## Work instructions
Repeat only the lines below from the one containing "ending in Sn" through the one containing "layer Ba, subsurface", inclusive, exactly as written.

## Information provided
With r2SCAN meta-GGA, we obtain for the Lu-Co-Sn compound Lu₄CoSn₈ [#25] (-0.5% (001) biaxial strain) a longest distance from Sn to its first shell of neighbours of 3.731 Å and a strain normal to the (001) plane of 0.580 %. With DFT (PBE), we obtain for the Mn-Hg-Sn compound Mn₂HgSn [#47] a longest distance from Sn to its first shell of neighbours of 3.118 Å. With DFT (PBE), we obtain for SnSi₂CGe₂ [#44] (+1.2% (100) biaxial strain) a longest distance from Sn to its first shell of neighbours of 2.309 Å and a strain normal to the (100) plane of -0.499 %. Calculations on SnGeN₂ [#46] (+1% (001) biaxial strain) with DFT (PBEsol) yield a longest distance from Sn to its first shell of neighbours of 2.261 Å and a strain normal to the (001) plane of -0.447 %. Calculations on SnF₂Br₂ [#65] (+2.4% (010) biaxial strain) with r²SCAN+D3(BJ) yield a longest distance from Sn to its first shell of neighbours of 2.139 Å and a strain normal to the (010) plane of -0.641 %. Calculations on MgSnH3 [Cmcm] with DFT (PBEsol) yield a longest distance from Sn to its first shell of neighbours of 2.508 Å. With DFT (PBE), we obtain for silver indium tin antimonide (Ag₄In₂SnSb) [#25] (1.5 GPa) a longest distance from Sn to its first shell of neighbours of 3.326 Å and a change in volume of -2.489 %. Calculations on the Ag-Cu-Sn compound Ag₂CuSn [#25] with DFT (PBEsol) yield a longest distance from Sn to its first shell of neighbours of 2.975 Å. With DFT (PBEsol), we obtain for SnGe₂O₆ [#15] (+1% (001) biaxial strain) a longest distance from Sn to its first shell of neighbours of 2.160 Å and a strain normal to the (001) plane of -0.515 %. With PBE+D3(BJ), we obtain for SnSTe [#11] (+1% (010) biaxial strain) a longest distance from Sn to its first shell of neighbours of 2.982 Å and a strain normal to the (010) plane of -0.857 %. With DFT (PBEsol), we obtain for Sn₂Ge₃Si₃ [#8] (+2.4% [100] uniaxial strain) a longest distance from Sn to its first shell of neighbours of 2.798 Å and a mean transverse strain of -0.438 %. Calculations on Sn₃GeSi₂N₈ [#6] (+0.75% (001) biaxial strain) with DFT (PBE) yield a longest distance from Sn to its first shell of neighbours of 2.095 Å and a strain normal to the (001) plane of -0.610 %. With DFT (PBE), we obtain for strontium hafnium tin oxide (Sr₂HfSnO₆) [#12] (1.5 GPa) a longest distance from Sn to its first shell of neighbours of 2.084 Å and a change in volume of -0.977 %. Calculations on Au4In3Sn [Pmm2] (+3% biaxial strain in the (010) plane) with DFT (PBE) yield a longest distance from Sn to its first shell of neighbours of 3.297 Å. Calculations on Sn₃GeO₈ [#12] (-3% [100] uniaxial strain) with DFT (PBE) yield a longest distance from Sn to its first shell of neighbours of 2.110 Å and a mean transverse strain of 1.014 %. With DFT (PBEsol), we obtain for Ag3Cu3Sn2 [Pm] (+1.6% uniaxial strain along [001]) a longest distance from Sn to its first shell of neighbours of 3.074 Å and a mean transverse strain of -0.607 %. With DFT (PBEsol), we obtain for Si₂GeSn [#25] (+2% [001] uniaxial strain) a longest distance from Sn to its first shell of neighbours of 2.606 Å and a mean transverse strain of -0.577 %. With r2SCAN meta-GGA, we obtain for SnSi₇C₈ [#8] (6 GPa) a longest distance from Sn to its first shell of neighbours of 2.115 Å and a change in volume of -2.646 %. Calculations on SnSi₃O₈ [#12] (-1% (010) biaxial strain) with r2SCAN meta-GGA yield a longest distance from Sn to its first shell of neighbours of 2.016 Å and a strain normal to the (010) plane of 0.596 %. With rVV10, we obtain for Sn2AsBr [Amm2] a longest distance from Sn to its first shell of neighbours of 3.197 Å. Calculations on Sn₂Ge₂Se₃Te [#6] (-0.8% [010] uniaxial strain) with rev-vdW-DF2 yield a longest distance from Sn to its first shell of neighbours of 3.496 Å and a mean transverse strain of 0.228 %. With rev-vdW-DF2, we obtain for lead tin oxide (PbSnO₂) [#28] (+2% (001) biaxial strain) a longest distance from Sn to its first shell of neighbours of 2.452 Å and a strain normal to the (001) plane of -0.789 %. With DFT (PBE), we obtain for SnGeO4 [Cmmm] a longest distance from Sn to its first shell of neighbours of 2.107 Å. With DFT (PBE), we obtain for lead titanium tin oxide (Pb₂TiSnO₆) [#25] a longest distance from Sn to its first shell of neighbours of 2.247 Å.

* * *

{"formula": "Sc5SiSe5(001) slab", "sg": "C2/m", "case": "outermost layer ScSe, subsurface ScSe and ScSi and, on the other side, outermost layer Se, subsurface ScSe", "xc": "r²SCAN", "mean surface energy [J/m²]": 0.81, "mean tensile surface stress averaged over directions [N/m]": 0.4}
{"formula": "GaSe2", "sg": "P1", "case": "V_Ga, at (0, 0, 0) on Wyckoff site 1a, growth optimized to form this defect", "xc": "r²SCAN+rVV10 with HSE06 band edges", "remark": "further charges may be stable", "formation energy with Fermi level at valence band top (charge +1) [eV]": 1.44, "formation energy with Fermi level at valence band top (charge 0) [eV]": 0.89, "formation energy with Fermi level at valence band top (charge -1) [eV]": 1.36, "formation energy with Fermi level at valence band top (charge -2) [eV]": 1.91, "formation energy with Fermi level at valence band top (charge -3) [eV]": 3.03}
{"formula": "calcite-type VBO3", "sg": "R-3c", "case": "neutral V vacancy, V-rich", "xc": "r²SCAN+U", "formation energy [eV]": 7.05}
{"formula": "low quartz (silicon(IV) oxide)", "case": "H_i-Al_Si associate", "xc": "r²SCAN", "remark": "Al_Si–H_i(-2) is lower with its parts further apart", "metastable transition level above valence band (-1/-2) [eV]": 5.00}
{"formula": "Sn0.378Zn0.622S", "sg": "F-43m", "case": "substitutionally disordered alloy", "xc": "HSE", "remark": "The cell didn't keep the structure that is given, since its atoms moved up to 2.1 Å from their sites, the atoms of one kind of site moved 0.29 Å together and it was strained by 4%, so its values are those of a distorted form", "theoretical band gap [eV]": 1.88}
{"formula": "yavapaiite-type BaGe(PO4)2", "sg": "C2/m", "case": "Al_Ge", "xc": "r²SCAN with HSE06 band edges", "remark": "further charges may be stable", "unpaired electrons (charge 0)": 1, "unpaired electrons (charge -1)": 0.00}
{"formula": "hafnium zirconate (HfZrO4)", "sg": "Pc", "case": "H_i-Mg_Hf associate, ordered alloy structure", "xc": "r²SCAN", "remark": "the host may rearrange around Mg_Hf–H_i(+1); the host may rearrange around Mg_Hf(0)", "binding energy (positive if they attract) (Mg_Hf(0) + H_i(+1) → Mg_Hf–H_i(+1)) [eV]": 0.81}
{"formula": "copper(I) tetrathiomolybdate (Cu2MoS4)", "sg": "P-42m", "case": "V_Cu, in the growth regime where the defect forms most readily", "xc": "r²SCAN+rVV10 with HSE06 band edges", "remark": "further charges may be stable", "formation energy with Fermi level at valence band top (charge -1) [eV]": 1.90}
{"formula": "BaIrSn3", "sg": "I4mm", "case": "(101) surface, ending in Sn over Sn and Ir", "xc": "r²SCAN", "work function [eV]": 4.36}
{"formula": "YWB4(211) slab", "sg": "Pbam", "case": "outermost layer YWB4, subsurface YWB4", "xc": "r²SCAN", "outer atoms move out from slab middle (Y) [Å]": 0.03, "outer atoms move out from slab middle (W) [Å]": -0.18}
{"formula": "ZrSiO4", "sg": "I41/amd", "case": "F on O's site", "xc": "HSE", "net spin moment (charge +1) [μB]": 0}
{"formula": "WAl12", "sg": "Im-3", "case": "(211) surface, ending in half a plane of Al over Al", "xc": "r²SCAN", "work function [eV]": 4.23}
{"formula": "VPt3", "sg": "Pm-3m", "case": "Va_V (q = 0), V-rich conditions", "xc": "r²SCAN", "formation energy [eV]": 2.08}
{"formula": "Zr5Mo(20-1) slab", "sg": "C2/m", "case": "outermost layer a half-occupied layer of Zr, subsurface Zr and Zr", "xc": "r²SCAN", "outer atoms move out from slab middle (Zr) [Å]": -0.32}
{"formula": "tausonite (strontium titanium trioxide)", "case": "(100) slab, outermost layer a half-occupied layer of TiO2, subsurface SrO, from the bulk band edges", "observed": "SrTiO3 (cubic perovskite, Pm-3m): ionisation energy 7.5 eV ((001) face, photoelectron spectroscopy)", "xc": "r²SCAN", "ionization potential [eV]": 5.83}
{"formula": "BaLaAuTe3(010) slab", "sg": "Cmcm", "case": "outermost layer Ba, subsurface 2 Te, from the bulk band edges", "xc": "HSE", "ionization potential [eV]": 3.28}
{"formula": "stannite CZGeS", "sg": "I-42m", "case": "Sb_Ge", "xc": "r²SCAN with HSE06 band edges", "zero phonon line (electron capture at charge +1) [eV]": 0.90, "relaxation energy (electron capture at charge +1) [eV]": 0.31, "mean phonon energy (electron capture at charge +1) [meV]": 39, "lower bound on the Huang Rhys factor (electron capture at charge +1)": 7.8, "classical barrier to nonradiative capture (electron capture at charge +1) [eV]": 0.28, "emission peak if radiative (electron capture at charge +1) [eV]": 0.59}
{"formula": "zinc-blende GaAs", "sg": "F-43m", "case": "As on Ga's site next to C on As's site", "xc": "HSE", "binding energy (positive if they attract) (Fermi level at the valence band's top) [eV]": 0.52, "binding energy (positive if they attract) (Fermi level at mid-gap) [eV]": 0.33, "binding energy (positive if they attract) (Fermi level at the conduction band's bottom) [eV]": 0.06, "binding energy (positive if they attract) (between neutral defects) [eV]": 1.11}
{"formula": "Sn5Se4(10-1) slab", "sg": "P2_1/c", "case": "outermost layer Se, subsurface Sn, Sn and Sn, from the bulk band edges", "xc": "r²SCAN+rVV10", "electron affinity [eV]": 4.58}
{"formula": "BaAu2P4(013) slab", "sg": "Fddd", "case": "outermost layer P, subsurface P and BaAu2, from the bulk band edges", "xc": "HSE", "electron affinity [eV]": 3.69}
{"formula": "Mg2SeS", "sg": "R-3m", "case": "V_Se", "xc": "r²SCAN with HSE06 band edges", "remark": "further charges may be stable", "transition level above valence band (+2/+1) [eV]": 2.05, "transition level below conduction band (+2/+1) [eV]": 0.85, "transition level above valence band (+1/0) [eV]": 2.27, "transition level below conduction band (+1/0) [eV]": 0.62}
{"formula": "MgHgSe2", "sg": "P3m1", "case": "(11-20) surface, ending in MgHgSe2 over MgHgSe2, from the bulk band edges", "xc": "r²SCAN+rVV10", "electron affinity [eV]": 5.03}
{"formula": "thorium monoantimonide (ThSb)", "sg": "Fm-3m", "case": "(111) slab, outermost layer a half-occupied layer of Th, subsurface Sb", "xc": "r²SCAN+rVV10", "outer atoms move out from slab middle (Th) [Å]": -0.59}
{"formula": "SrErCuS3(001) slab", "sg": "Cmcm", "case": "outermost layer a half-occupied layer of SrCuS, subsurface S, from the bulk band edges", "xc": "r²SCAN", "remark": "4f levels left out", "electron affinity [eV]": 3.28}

## Reply to the task
{"formula": "BaIrSn3", "sg": "I4mm", "case": "(101) surface, ending in Sn over Sn and Ir", "xc": "r²SCAN", "work function [eV]": 4.36}
{"formula": "YWB4(211) slab", "sg": "Pbam", "case": "outermost layer YWB4, subsurface YWB4", "xc": "r²SCAN", "outer atoms move out from slab middle (Y) [Å]": 0.03, "outer atoms move out from slab middle (W) [Å]": -0.18}
{"formula": "ZrSiO4", "sg": "I41/amd", "case": "F on O's site", "xc": "HSE", "net spin moment (charge +1) [μB]": 0}
{"formula": "WAl12", "sg": "Im-3", "case": "(211) surface, ending in half a plane of Al over Al", "xc": "r²SCAN", "work function [eV]": 4.23}
{"formula": "VPt3", "sg": "Pm-3m", "case": "Va_V (q = 0), V-rich conditions", "xc": "r²SCAN", "formation energy [eV]": 2.08}
{"formula": "Zr5Mo(20-1) slab", "sg": "C2/m", "case": "outermost layer a half-occupied layer of Zr, subsurface Zr and Zr", "xc": "r²SCAN", "outer atoms move out from slab middle (Zr) [Å]": -0.32}
{"formula": "tausonite (strontium titanium trioxide)", "case": "(100) slab, outermost layer a half-occupied layer of TiO2, subsurface SrO, from the bulk band edges", "observed": "SrTiO3 (cubic perovskite, Pm-3m): ionisation energy 7.5 eV ((001) face, photoelectron spectroscopy)", "xc": "r²SCAN", "ionization potential [eV]": 5.83}
{"formula": "BaLaAuTe3(010) slab", "sg": "Cmcm", "case": "outermost layer Ba, subsurface 2 Te, from the bulk band edges", "xc": "HSE", "ionization potential [eV]": 3.28}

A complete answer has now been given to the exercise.